Nothing but the data below, returned exactly, should appear in the answer.

- Recorded information
-- -- --
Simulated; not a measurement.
{"formula": "Au4SnBi2Sb", "space_group": "I4/mmm", "property": "Bader charges", "method": {"name": "r²SCAN+rVV10, with Bader's analysis of the density", "program": "our DFT code", "known_error": "In our tests on over 100 crystals, our DFT code's and VASP's mean charges of an element differed by 0.01 e in the median, and by about 0.3 e at most, in perchlorates, where our DFT code's match a calculation with all the electrons."}, "notes": ["A Bader charge is not an oxidation state: in a salt it's usually smaller, and in an alloy it also counts how the atoms share the space.", "Our own script averages the atoms' charges, and gives any maximum of the density on a bond between two like atoms of a non-metal or metalloid to those atoms.", "Electrons between the atoms, as in an electride, count as an atom's unless the density has a maximum there.", "The values leave out spin–orbit coupling."], "structure": {"cell": {"a": 5.765, "c": 11.529}, "sites": [["Au", "4c", 0, 0.5, 0], ["Au", "4e", 0, 0, 0.2476], ["Sn", "2a", 0, 0, 0], ["Bi", "4d", 0, 0.5, 0.25], ["Sb", "2b", 0, 0, 0.5]], "relaxed_in": "r²SCAN+rVV10", "starting_structure": "a calculated one from the Alexandria database"}, "values": {"mean_charges_e": {"Au": -0.64, "Sn": 0.77, "Bi": 0.64, "Sb": 0.5}, "mean_basin_volumes_Å3": {"Au": 24.9, "Sn": 21.1, "Bi": 23.6, "Sb": 23.6}}, "ground_state": {"method": "r²SCAN+rVV10", "program": "our DFT code", "energy_above_hull_meV_per_atom": 46, "magnetic_order": "none"}, "notes_on_the_results": {"notes": ["The remaining notes are on the crystal's structure and ground state.", "The crystal's relaxation began in space group Fmmm with 8 atoms in the primitive cell, and ended within 0.03 Å of the higher symmetry of space group I4/mmm."]}, "run_times": {"this_property": ["Our DFT code, r²SCAN+rVV10 single point with Bader charges (8 atoms, 432 k-points): 27 s on 4 vCPUs (AMD EPYC)."]}}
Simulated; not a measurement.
{"formula": "YSc5Cu6", "space_group": "Immm", "property": "Bader charges", "method": {"name": "r²SCAN, with Bader's analysis of the density", "program": "our DFT code", "known_error": "In our tests on over 100 crystals, our DFT code's and VASP's mean charges of an element differed by 0.01 e in the median, and by about 0.3 e at most, in perchlorates, where our DFT code's match a calculation with all the electrons."}, "notes": ["A Bader charge is not an oxidation state: in a salt it's usually smaller, and in an alloy it also counts how the atoms share the space.", "Our own script averages the atoms' charges, and gives any maximum of the density on a bond between two like atoms of a non-metal or metalloid to those atoms.", "Electrons between the atoms, as in an electride, count as an atom's unless the density has a maximum there."], "values": {"mean_charges_e": {"Y": 1.49, "Sc": 1.48, "Cu": -1.49}, "mean_basin_volumes_Å3": {"Y": 15.9, "Sc": 11.8, "Cu": 22.7}}, "structure": {"cell": {"a": 4.625, "b": 6.569, "c": 13.882}, "sites": [["Y", "2a", 0, 0, 0], ["Sc", "2d", 0.5, 0, 0.5], ["Sc", "4i", 0, 0, 0.3314], ["Sc", "4j", 0.5, 0, 0.1657], ["Cu", "4h", 0, 0.2236, 0.5], ["Cu", "8l", 0, 0.2628, 0.1721]], "relaxed_in": "r²SCAN", "starting_structure": "a calculated one from the Alexandria database"}, "ground_state": {"method": "r²SCAN", "program": "our DFT code", "energy_above_hull_meV_per_atom": 15, "magnetic_order": "none"}, "run_times": {"this_property": ["Our DFT code, r²SCAN single point with Bader charges (12 atoms, 432 k-points): 18 s on 16 vCPUs (AMD EPYC)."]}}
-- -- --
- Reply to the task
Simulated; not a measurement.
{"formula": "Au4SnBi2Sb", "space_group": "I4/mmm", "property": "Bader charges", "method": {"name": "r²SCAN+rVV10, with Bader's analysis of the density", "program": "our DFT code", "known_error": "In our tests on over 100 crystals, our DFT code's and VASP's mean charges of an element differed by 0.01 e in the median, and by about 0.3 e at most, in perchlorates, where our DFT code's match a calculation with all the electrons."}, "notes": ["A Bader charge is not an oxidation state: in a salt it's usually smaller, and in an alloy it also counts how the atoms share the space.", "Our own script averages the atoms' charges, and gives any maximum of the density on a bond between two like atoms of a non-metal or metalloid to those atoms.", "Electrons between the atoms, as in an electride, count as an atom's unless the density has a maximum there.", "The values leave out spin–orbit coupling."], "structure": {"cell": {"a": 5.765, "c": 11.529}, "sites": [["Au", "4c", 0, 0.5, 0], ["Au", "4e", 0, 0, 0.2476], ["Sn", "2a", 0, 0, 0], ["Bi", "4d", 0, 0.5, 0.25], ["Sb", "2b", 0, 0, 0.5]], "relaxed_in": "r²SCAN+rVV10", "starting_structure": "a calculated one from the Alexandria database"}, "values": {"mean_charges_e": {"Au": -0.64, "Sn": 0.77, "Bi": 0.64, "Sb": 0.5}, "mean_basin_volumes_Å3": {"Au": 24.9, "Sn": 21.1, "Bi": 23.6, "Sb": 23.6}}, "ground_state": {"method": "r²SCAN+rVV10", "program": "our DFT code", "energy_above_hull_meV_per_atom": 46, "magnetic_order": "none"}, "notes_on_the_results": {"notes": ["The remaining notes are on the crystal's structure and ground state.", "The crystal's relaxation began in space group Fmmm with 8 atoms in the primitive cell, and ended within 0.03 Å of the higher symmetry of space group I4/mmm."]}, "run_times": {"this_property": ["Our DFT code, r²SCAN+rVV10 single point with Bader charges (8 atoms, 432 k-points): 27 s on 4 vCPUs (AMD EPYC)."]}}
Simulated; not a measurement.
{"formula": "YSc5Cu6", "space_group": "Immm", "property": "Bader charges", "method": {"name": "r²SCAN, with Bader's analysis of the density", "program": "our DFT code", "known_error": "In our tests on over 100 crystals, our DFT code's and VASP's mean charges of an element differed by 0.01 e in the median, and by about 0.3 e at most, in perchlorates, where our DFT code's match a calculation with all the electrons."}, "notes": ["A Bader charge is not an oxidation state: in a salt it's usually smaller, and in an alloy it also counts how the atoms share the space.", "Our own script averages the atoms' charges, and gives any maximum of the density on a bond between two like atoms of a non-metal or metalloid to those atoms.", "Electrons between the atoms, as in an electride, count as an atom's unless the density has a maximum there."], "values": {"mean_charges_e": {"Y": 1.49, "Sc": 1.48, "Cu": -1.49}, "mean_basin_volumes_Å3": {"Y": 15.9, "Sc": 11.8, "Cu": 22.7}}, "structure": {"cell": {"a": 4.625, "b": 6.569, "c": 13.882}, "sites": [["Y", "2a", 0, 0, 0], ["Sc", "2d", 0.5, 0, 0.5], ["Sc", "4i", 0, 0, 0.3314], ["Sc", "4j", 0.5, 0, 0.1657], ["Cu", "4h", 0, 0.2236, 0.5], ["Cu", "8l", 0, 0.2628, 0.1721]], "relaxed_in": "r²SCAN", "starting_structure": "a calculated one from the Alexandria database"}, "ground_state": {"method": "r²SCAN", "program": "our DFT code", "energy_above_hull_meV_per_atom": 15, "magnetic_order": "none"}, "run_times": {"this_property": ["Our DFT code, r²SCAN single point with Bader charges (12 atoms, 432 k-points): 18 s on 16 vCPUs (AMD EPYC)."]}}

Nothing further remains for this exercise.